In this appendix, we prove that

$$\begin{aligned} E\left[ \int _0^T\frac{S_tI_t^aX_t^{-b}Y_t^{-b}}{S_t+I_t} dB_t\right] =0,\quad \text {for}\; \text {any }\ T>0. \end{aligned}$$

(7.1)

In the following, whenever the formula of random variables is used it is understood in the almost sure sense, and writing “almost surely” or “a.s.” is omitted.

By Itô’s formula, we get

$$\begin{aligned} d\log S_t&= \left( \frac{\Lambda }{S_t}-\frac{\beta I_t}{S_t+I_t}-\mu +\phi \frac{I_t}{S_t}-\frac{\sigma I_t^2}{2(S_t+I_t)^2}\right) dt-\frac{\sigma I_t}{S_t+I_t}dB_t\\&\ge \left( -\beta -\mu +\phi \frac{I_t}{S_t}-\frac{\sigma }{2}\right) dt-\frac{\sigma I_t}{S_t+I_t}dB_t,\\ \frac{d\log X_t}{dt}&= -\mu +\frac{\alpha I_t}{X_t}\quad \text {and}\quad \frac{d\log Y_t}{dt} =-(\alpha +\mu )+\frac{\alpha S_t}{Y_t}. \end{aligned}$$

Integrating the above three formulas from \(0\) to \(T\) and taking \(T\rightarrow \infty \), we get

$$\begin{aligned} \lim _{T\rightarrow \infty }\frac{1}{T}\int _0^T\frac{I_t}{S_t}dt=\frac{1}{\phi }\lim _{T\rightarrow \infty }\left( \beta +\mu +\frac{\sigma }{2}+\frac{\log S_T}{T}\right)&\le \frac{\beta +\mu +\sigma /2}{\phi },\end{aligned}$$

(7.2)

$$\begin{aligned} \lim _{T\rightarrow \infty }\frac{1}{T}\int _0^T\frac{I_t}{X_t}dt=\frac{1}{\alpha }\lim _{T\rightarrow \infty }\left( \mu +\frac{\log X_T}{T}\right)&\le \frac{\mu }{\alpha }, \end{aligned}$$

(7.3)

and

$$\begin{aligned} \lim _{T\rightarrow \infty }\frac{1}{T}\int _0^T\frac{S_t}{Y_t}dt=\frac{1}{\alpha }\lim _{T\rightarrow \infty }\left( \alpha +\mu +\frac{\log Y_T}{T}\right) \le 1+\frac{\mu }{\alpha }, \end{aligned}$$

(7.4)

where in the first inequality we use the fact that \(\lim _{T\rightarrow \infty }\frac{1}{T}\int _0^T\frac{I_t}{S_t+I_t}dB_t=0\).
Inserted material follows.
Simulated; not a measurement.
{"material": "amorphous Sb₅₁Te₄₉", "family": "selector and phase-change alloys", "design": {"base": "Sb", "second": "Te", "second_percent": 49, "third": null, "third_percent": 0, "fourth": null, "fourth_percent": 0}, "nominal_atomic_percent": {"Sb": 51.0, "Te": 49.0}, "method": "One cell of this glass, which learned potentials quenched from the melt and DFT then relaxed. One cell's values scatter about the glass's. The melts were cooled under a load, which was chosen to bring six trial glasses near their measured densities. So fast a quench leaves more disorder than a real glass has, and the composition may really crystallise or unmix. VASP then calculated the cells in r²SCAN+rVV10 at one k-point, without spin. A cell counts as relaxed if no force is over 0.15 eV/Å. A learned potential proposes how the ions follow a strain or a field, and directions in which it slides are pinned. That can leave one cell's modulus a fifth too high. The moduli are Voigt's averages, an upper bound. Neighbours are counted within 0.4 Å of the sum of their covalent radii but not across four-membered rings, and their means are over the atoms. The mean bond length averages each kind of bond's median. The formation energy is from the elements' crystals and molecules, whose runs had their own cutoff and k-meshes, with no correction. The electrons' responses are plain r²SCAN's. The spectrum is of independent electrons on a finer mesh, with the empty bands raised by HSE06's shift. Tauc's line is fitted where α is 100,000 to 400,000 per cm. The index is at 1550 nm, from that spectrum alone. The index leaves out the defects' absorption, below the Tauc gap or under 0.25 eV in r²SCAN. A nearly gapless cell's index can be a fifth from the others'.", "check_against_measurements": {"summary": "Against measurements on chalcogenide films and glasses, this method's mean error, and its root-mean-square error in a change, were: density 3% low and 4% (32 cases, and 1 with no value); Young's modulus 14% low and 20% (32 cases); index 7% high and 11% (18 cases); dielectric constant κ 4% high and 24% (8 cases, and 2 with no value); Tauc gap 22% low and 29% (27 cases). Over amorphous materials of all sorts, they were 1% high and 2% for 50 bond lengths, and 1% high and 13% for 53 coordination numbers. Between like materials the Tauc gap did no better than predicting no change. There were too few cases to judge dielectric constant κ. No formation energy or thermal conductivity was compared.", "properties": {"density": {"bar": "met", "least_change_taken_as_resolved": "10%"}, "Young's modulus": {"bar": "missed, with an error in a change of 20%, against a bar of 13% and 44% for predicting no change", "least_change_taken_as_resolved": "22%"}, "refractive index": {"bar": "missed, with an error in a change of 11%, against a bar of 3.5% and 22% for predicting no change", "least_change_taken_as_resolved": "13%"}, "mean bond length": {"bar": "missed, with an error in a change of 2.7% among films, against a bar of 2% and 22% for predicting no change", "least_change_taken_as_resolved": "4%"}, "mean coordination number": {"bar": "missed, with an error in a change of 13% (15% among films), against a bar of 10% and 69% for predicting no change", "least_change_taken_as_resolved": "17%"}}, "failed": {"Tauc gap, between like materials": "an error in a change of 29%, against a bar of 9% and 24% for predicting no change"}}, "atoms_in_the_cell": {"Sb": 50, "Te": 48}, "density_g_per_cm3": 5.912, "mean_coordination": 2.735, "mean_bond_length_angstrom": 2.899, "formation_energy_ev_per_atom": 0.031, "failures": ["It gave no elastic constants. They came out unstable, which this method's noise can cause."], "structure_from_the_learned_potential": {"cubic_cell_side_angstrom": 14.846, "positions_angstrom": {"Sb": [[9.334, 13.683, 8.852], [4.629, 5.145, 0.164], [10.646, 10.83, 11.132], [14.128, 0.19, 8.036], [10.464, 1.366, 11.436], [6.61, 12.479, 0.589], [2.013, 2.603, 9.451], [11.847, 5.929, 6.494], [8.272, 12.401, 11.87], [14.051, 11.373, 8.549], [11.192, 5.71, 10.358], [11.931, 5.248, 2.194], [10.719, 13.055, 0.671], [5.666, 4.494, 2.882], [13.339, 0.854, 11.72], [5.458, 4.391, 11.006], [0.647, 11.049, 11.062], [3.806, 9.516, 5.833], [8.44, 0.653, 2.786], [1.706, 5.725, 6.239], [6.12, 7.522, 14.056], [0.239, 12.8, 2.347], [5.443, 3.605, 6.693], [0.549, 2.507, 6.861], [4.371, 11.067, 1.945], [4.362, 13.753, 9.483], [2.737, 1.628, 12.943], [11.766, 0.754, 2.204], [10.988, 8.488, 14.345], [4.465, 6.806, 4.059], [9.038, 9.06, 2.59], [5.588, 0.9, 13.127], [2.131, 13.618, 13.306], [1.297, 13.643, 6.346], [0.212, 4.45, 10.784], [2.962, 7.735, 9.759], [1.601, 7.843, 13.643], [12.265, 9.618, 5.181], [4.598, 14.828, 4.187], [14.479, 8.718, 1.99], [3.474, 4.853, 8.374], [6.644, 6.154, 5.871], [10.949, 2.991, 0.591], [9.997, 1.234, 7.242], [14.304, 1.18, 0.891], [13.029, 2.065, 4.609], [9.753, 9.635, 8.643], [14.243, 4.906, 7.871], [1.026, 4.642, 0.357], [3.495, 10.497, 10.499]], "Te": [[0.319, 8.083, 10.98], [2.785, 2.417, 0.818], [3.591, 3.213, 4.315], [1.396, 14.025, 10.375], [1.492, 8.367, 7.27], [0.775, 10.687, 4.139], [12.631, 8.897, 8.34], [0.465, 10.456, 14.717], [6.967, 10.734, 9.782], [6.26, 0.972, 10.36], [14.534, 4.071, 2.902], [6.649, 12.759, 7.865], [9.699, 8.276, 5.259], [11.95, 10.186, 2.264], [10.684, 3.935, 4.877], [9.055, 5.937, 8.429], [3.566, 0.45, 7.162], [8.52, 3.427, 1.94], [5.659, 8.234, 7.592], [2.812, 13.579, 1.434], [6.069, 8.555, 2.454], [9.186, 6.608, 1.111], [2.313, 6.909, 1.704], [7.639, 3.643, 9.154], [4.963, 12.879, 12.821], [11.783, 2.572, 9.035], [2.554, 5.171, 12.506], [10.092, 4.057, 12.338], [12.059, 14.521, 6.005], [8.767, 12.397, 2.685], [3.03, 11.426, 7.829], [9.097, 14.813, 14.018], [0.682, 0.325, 4.008], [7.984, 10.335, 13.85], [13.208, 6.713, 14.727], [12.812, 10.448, 13.002], [12.154, 13.026, 10.014], [3.982, 9.391, 13.621], [13.725, 13.914, 13.883], [13.848, 3.038, 13.494], [9.722, 7.691, 11.876], [9.909, 11.76, 6.814], [7.123, 0.776, 5.329], [5.938, 7.143, 11.165], [13.657, 7.197, 4.625], [5.444, 12.004, 4.409], [5.834, 0.486, 1.593], [6.726, 3.813, 13.569]]}}, "structure_relaxed_by_dft": {"cubic_cell_side_angstrom": 15.082, "positions_angstrom": {"Sb": [[9.45, 13.929, 9.099], [4.526, 5.351, 0.001], [10.883, 11.467, 11.35], [15.074, 14.886, 7.721], [11.611, 1.478, 11.212], [6.332, 12.467, 0.811], [2.482, 3.014, 9.577], [12.284, 5.762, 6.718], [8.501, 12.824, 12.416], [14.259, 11.464, 8.641], [11.281, 5.829, 10.548], [11.794, 5.333, 2.458], [11.347, 13.569, 0.665], [5.986, 5.079, 2.585], [14.486, 1.882, 11.774], [5.638, 4.36, 11.257], [0.463, 11.169, 11.224], [3.763, 9.715, 6.01], [9.283, 0.207, 3.634], [1.79, 5.777, 6.175], [5.968, 7.768, 14.081], [14.922, 12.89, 2.288], [5.711, 3.972, 6.433], [1.726, 2.007, 6.967], [4.023, 11.067, 1.936], [4.683, 14.174, 9.784], [2.835, 1.539, 13.25], [11.884, 1.077, 2.072], [10.968, 8.796, 14.465], [4.598, 7.247, 3.898], [9.314, 9.132, 3.119], [5.697, 0.842, 13.596], [2.022, 13.801, 13.721], [1.784, 13.595, 5.804], [0.057, 4.513, 10.224], [2.486, 7.763, 9.988], [1.383, 7.898, 13.888], [12.479, 9.676, 5.629], [4.827, 14.762, 4.181], [14.361, 8.579, 1.986], [3.771, 5.206, 8.196], [6.778, 6.657, 5.711], [10.402, 3.263, 0.852], [9.812, 1.28, 7.45], [14.533, 1.394, 0.911], [13.034, 1.943, 4.779], [9.648, 9.864, 9.205], [14.68, 4.193, 7.307], [0.84, 4.739, 0.328], [3.277, 10.528, 10.555]], "Te": [[15.021, 8.316, 11.237], [2.726, 2.512, 0.808], [4.162, 3.415, 4.039], [1.331, 14.262, 10.107], [1.419, 8.355, 7.363], [0.605, 11.285, 4.537], [12.765, 9.079, 8.564], [0.24, 10.604, 0.21], [7.022, 10.932, 10.234], [6.727, 0.84, 10.909], [14.466, 3.96, 2.902], [6.777, 12.85, 8.215], [10.025, 8.244, 5.75], [11.983, 10.195, 2.414], [10.712, 4.114, 5.019], [9.081, 5.92, 8.642], [4.388, 0.76, 7.511], [8.319, 2.932, 2.703], [5.818, 8.605, 7.575], [2.425, 13.799, 1.465], [6.046, 8.923, 2.116], [9.186, 6.876, 1.506], [2.32, 7.013, 1.554], [7.76, 3.625, 9.374], [5.231, 12.975, 13.303], [12.149, 2.397, 8.624], [2.205, 5.3, 12.718], [10.364, 3.835, 12.227], [11.412, 14.751, 5.73], [9.351, 12.709, 2.487], [3.091, 11.767, 7.915], [9.755, 15.026, 13.956], [0.334, 0.339, 4.0], [8.514, 10.543, 14.144], [13.351, 6.809, 0.013], [12.811, 10.741, 13.285], [12.497, 13.342, 10.013], [3.734, 9.523, 13.626], [14.243, 14.385, 13.902], [13.544, 3.277, 14.058], [9.761, 7.685, 12.097], [9.886, 11.856, 7.182], [7.185, 0.253, 5.647], [5.907, 7.132, 11.229], [13.851, 7.249, 4.869], [5.447, 11.956, 4.285], [6.066, 0.112, 1.665], [6.794, 3.844, 13.802]]}}, "run_times": ["melt and quench on a learned NEP in LAMMPS, and an anneal on PET-MAD-S 1.6, 6 runs (98 to 102 atoms): 943 to 1,373 s each on 4 vCPUs (AMD EPYC).", "r²SCAN+rVV10 relaxation in VASP, 4 runs (98 to 102 atoms): 1,258 to 3,515 s each on 16 vCPUs (AMD EPYC).", "r²SCAN response to a field in VASP (98 atoms): 4,082 s on 16 vCPUs (AMD EPYC).", "r²SCAN+rVV10 force constants in VASP (98 atoms): 632 s on 16 vCPUs (Intel Xeon).", "r²SCAN+rVV10 elastic constants in VASP, 3 runs (98 to 102 atoms): 1,302 to 1,472 s each on 16 vCPUs (AMD EPYC).", "HSE06 levels in VASP, 3 runs (98 to 102 atoms): 175 to 366 s each on 16 vCPUs (AMD EPYC, Intel Xeon).", "r²SCAN optical spectrum in VASP, 3 runs (98 to 102 atoms): 447 to 717 s each on 16 vCPUs (AMD EPYC, Intel Xeon).", "r²SCAN response to a field in VASP, with no result, 2 runs: 91 to 21,348 s each on 16 vCPUs (AMD EPYC).", "r²SCAN+rVV10 elastic constants in VASP, with no result: 6,577 s on 16 vCPUs (AMD EPYC)."]}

By employing Hölder’s Inequality, (7.2)–(7.4) guarantee that

$$\begin{aligned} \int _0^T\left( \frac{S_tI_t^aX_t^{-b}Y_t^{-b}}{S_t+I_t}\right) ^2 dt=&\int _0^T\frac{S_t^{2}I_t^{2a-4b}}{(S_t+I_t)^2}\left( \frac{I_t}{S_t}\right) ^{2b}\left( \frac{S_t}{Y_t}\right) ^{2b}\left( \frac{I_t}{X_t}\right) ^{2b} dt\\ \le&\left( \frac{\Lambda }{\mu }\right) ^{2a-4b}\int _0^T\left( \frac{I_t}{S_t}\right) ^{2b}\left( \frac{S_t}{Y_t}\right) ^{2b}\left( \frac{I_t}{X_t}\right) ^{2b} dt \le M_T, \end{aligned}$$

where \(M_T\) is a positive constant depending on \(T\). Consequently,

$$\begin{aligned} \int _0^TE\left( \frac{S_tI_t^aX_t^{-b}Y_t^{-b}}{S_t+I_t}\right) ^2 dt\le M_T. \end{aligned}$$

Thus, (7.1) holds.